Geometric Distribution

The geometric distribution is a discrete probability distribution. It models the probability that it takes exactly k failures before we observe the first success in a series of independent Bernoulli Trials, each with success probability p. The Probability Mass Function is given as

    \begin{equation*} P(Y=k) = p (1 - p)^k, \quad k \in \left{ 0, 1, 2, \dots \right}. \end{equation*}

Here, p is the probability of success and k is the number of failures before the first success. Notice that k is allowed to be zero. k=0 means that you do not have to observe any failures before the first success, i.e. the first observation is a success. You may also see the Probability Mass Function defined as

    \begin{equation*} P(Y=k) = p (1 - p)^{k-1}, \quad k \in \left{ 1, 2, \dots \right}. \end{equation*}

Here, k is not allowed to be zero. Consequently k=1 means that you have to use 1 try to get the first success in this definition. Which definition you use is a matter of preference. I prefer the first one, since to me it makes most sense intuitively. Furthermore the SAS PDF Function interprets the Geometric Distribution this way.

Obviously, the Probability Mass Function is strictly decreasing. You can see from the plotted Probability Mass Functions and corresponding Cumulative Mass Functions plotted to the right. Here, I have plotted three different PMF curves for three different values of p. You can download the code to create these plots here.

The Geometric Distribution is a special case of the Negative Binomial Distribution. Recall that the Negative Binomial Distribution models the probability of the number of observing exactly n failures before observing k successes in a series of independent Bernoulli trials.
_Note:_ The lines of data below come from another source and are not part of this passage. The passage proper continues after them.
Simulation summary

Within SevenNet-l3i5 (machine-learned potential), rhombohedral Mn$_{2}$Fe$_{2}$Co [R3m] is found to have an elastic stiffness coefficient c$_{44}$ of 86.50 GPa, a Poisson's ratio (Voigt–Reuss–Hill average) of 0.348, a longitudinal wave velocity of the polycrystalline aggregate of 7.137 km s⁻¹, a polycrystalline transverse sound velocity of 3.445 km s⁻¹ and a θ$_{D}$ from the mean sound velocity of 521.6 K. A (110) slab of tetragonal YbPb [P4/mmm] (10.0 Å film) was studied in PBEsol, where its vacuum work function equals 3.2 eV. Within rigid-ion Morse (force field), a (010) slab of monoclinic Gd$_{2}$Si$_{2}$O$_{7}$ [P2$_{1}$/c] (11.0 Å film) is found to have a surface energy γ of 1.0 J/m². Within PBEsol, the (010) surface of orthorhombic ZnGeN2 [Pna21] (12.8 Å film) is found to have a VBM depth below vacuum of 6.1 eV. The S$_{B}$ defect (site 2 of 2) in hexagonal TaNb$_{2}$AlB$_{8}$ [P6/mmm] (1 in 32) was studied in r2SCAN+SOC, where its density of states within about 0.4 eV of the Fermi energy equals 0.278 states/eV per atom. Within r2SCAN, Ir substituting for V in WV2O6 [P42/mnm] (1 in 8) is found to have a length of lattice vector a of 4.644 Å, a lattice parameter c of 8.826 Å, a mean dopant-site bond length (CN = 6) of 2.025 Å and a relative change in volume per atom of 0.541 %. The (010) surface of BeZnSe2 [Pmc21] (13.2 Å film) was studied in TASK, where its EA equals 2.1 eV. Within BEEF-vdW, a (110) slab of tetragonal CaY$_{8}$ [I4/mmm] (15.0 Å film) (remark: doubtful: it includes the strain energy of another functional's geometry) is found to have a surface energy γ of 1.1 J/m². The Sc$_{i}^{0}$ defect in monoclinic Sc$_{2}$Ga$_{2}$GeO$_{8}$ [C2/m] (26-atom cell) was studied in SCAN+rVV10, where its total spin moment m$_{s}$ of the cell equals 1 μB and its largest atomic spin magnetic moment equals 0.269 μB. The V$_{Se}^{0}$ defect (site 5 of 5) in trigonal Hf$_{2}$TaSSe$_{5}$ [P3m1] (36-atom cell) was studied in r2SCAN+D3(BJ)-ATM, where its density of states within about 0.4 eV of the Fermi energy equals 0.358 states/eV per atom. A (101) slab of tetragonal Pd$_{2}$Al [I4/mmm] (14.1 Å film) was studied in PBEsol, where its vacuum work function equals 4.5 eV. tetragonal Rb$_{2}$TeBr$_{4}$I$_{2}$ [I4/m] was studied in AM05, where its theoretical E$_{g}$ equals 1.8 eV. Within MEAM (force field), a (11-20) slab of rhombohedral Mn$_{2}$Fe$_{4}$Ni [R-3m] (6.0 Å film) is found to have a surface energy γ of 2.1 J/m². Within rev-vdW-DF2, tetragonal MgY$_{3}$Ag$_{4}$ [P4/mmm] is found to have a density of states within about 0.4 eV of the Fermi energy of 0.770 states/eV per atom. Within r2SCAN+SOC, W substituting for Zr in Zr [Fm-3m] (1 in 27) is found to have a substitution energy of 1.3 eV. Within r2SCAN, the (11-20) surface of Ba2SrSb2 [P-3m1] (8.6 Å film) is found to have a mean nearest-neighbour distance of 3.367 Å, a height difference between the highest and lowest nuclei in the film of 6.386 Å and a smallest interatomic separation of 3.323 Å.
Calculated properties

According to r2SCAN, the Ti-Zn-Al compound TiZn$_{2}$Al$_{5}$ (C2/m, #12) (ε$_{biax}$ = +2% in the (010) plane) has a largest Al–ligand distance in the first coordination shell of 3.143 Å and an out-of-plane strain normal to (010) of -1.162 %.
According to rVV10, C$_{10}$H$_{14}$N$_{4}$NiO$_{10}$ (P$\bar{1}$, #2) has a largest C–ligand distance in the first coordination shell of 1.506 Å.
Simulation summary

orthorhombic RhPtSn2 in Pmc2_1
functional: r2SCAN
Im ε_inter at ħω = 0.5 eV: 19
Im ε_inter at ħω = 0.75 eV: 28
Im ε_inter at ħω = 1 eV: 37
Im ε_inter at ħω = 1.25 eV: 41
Im ε_inter at ħω = 1.5 eV: 23
Im ε_inter at ħω = 2 eV: 18

LiPt2Al in I4/mmm
functional: r2SCAN
Im ε_inter at ħω = 3 eV: 11
Im ε_inter at ħω = 5 eV: 5.6

rhombohedral Hf2ZrN2 in R-3m
functional: r2SCAN
Im ε_inter at ħω = 0.5 eV: 42
Im ε_inter at ħω = 0.75 eV: 45
Im ε_inter at ħω = 1 eV: 30
Im ε_inter at ħω = 1.25 eV: 29
Im ε_inter at ħω = 1.5 eV: 26
Im ε_inter at ħω = 2 eV: 17

tetragonal Sc2MgAl in P4/mmm
functional: r2SCAN
Im ε_inter at ħω = 0.5 eV: 51
Im ε_inter at ħω = 0.75 eV: 55
Im ε_inter at ħω = 1 eV: 38
Im ε_inter at ħω = 1.25 eV: 29
Im ε_inter at ħω = 1.5 eV: 26
Im ε_inter at ħω = 2 eV: 13

orthorhombic CuAu6Al in Cmmm
functional: r2SCAN
Im ε_inter at ħω = 0.5 eV: 77
Im ε_inter at ħω = 0.75 eV: 66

Therefore, the Geometric Distribution is a special case of the Negative Binomial Distribution with k=1. For a more thorough introduction to the Geometric distribution see the video An Introduction to the Geometric Distribution by jbStatistics.

Geometric Probability Mass Function
Geometric Cumulative Mass Function

 

Geometric SAS Code Example

Finally, I have written a small SAS program, that lets you set different values of success probability p and plot the corresponding Probability Mass Function for the Geometric distribution. I encourage you to play around with this parameter. What happens when p is very high? Or very low?

%let p=0.9;
 
/* Geometric Probability Mass Function Data */
data Geometric_PMF;
      do k=0 to 10;
         pmf=pdf('geometric', k, &p);
         output;
      end;
run;
 
/* Draw Geometric PMF Curve */
title "Geometric Probability Mass Function for p=&p";
proc sgplot data=Geometric_PMF noautolegend;
   series x=k y=pmf / markers lineattrs=(thickness=2) markerattrs=(size=10 symbol=circlefilled);
   xaxis values=(0 to 10) label='k' labelattrs=(size=12 weight=Bold);
   yaxis display=(nolabel);
   keylegend / titleattrs=(Size=12 Weight=Bold) 
               position=NE location=inside across=1 noborder valueattrs=(Size=12 Weight=Bold);
run;
title;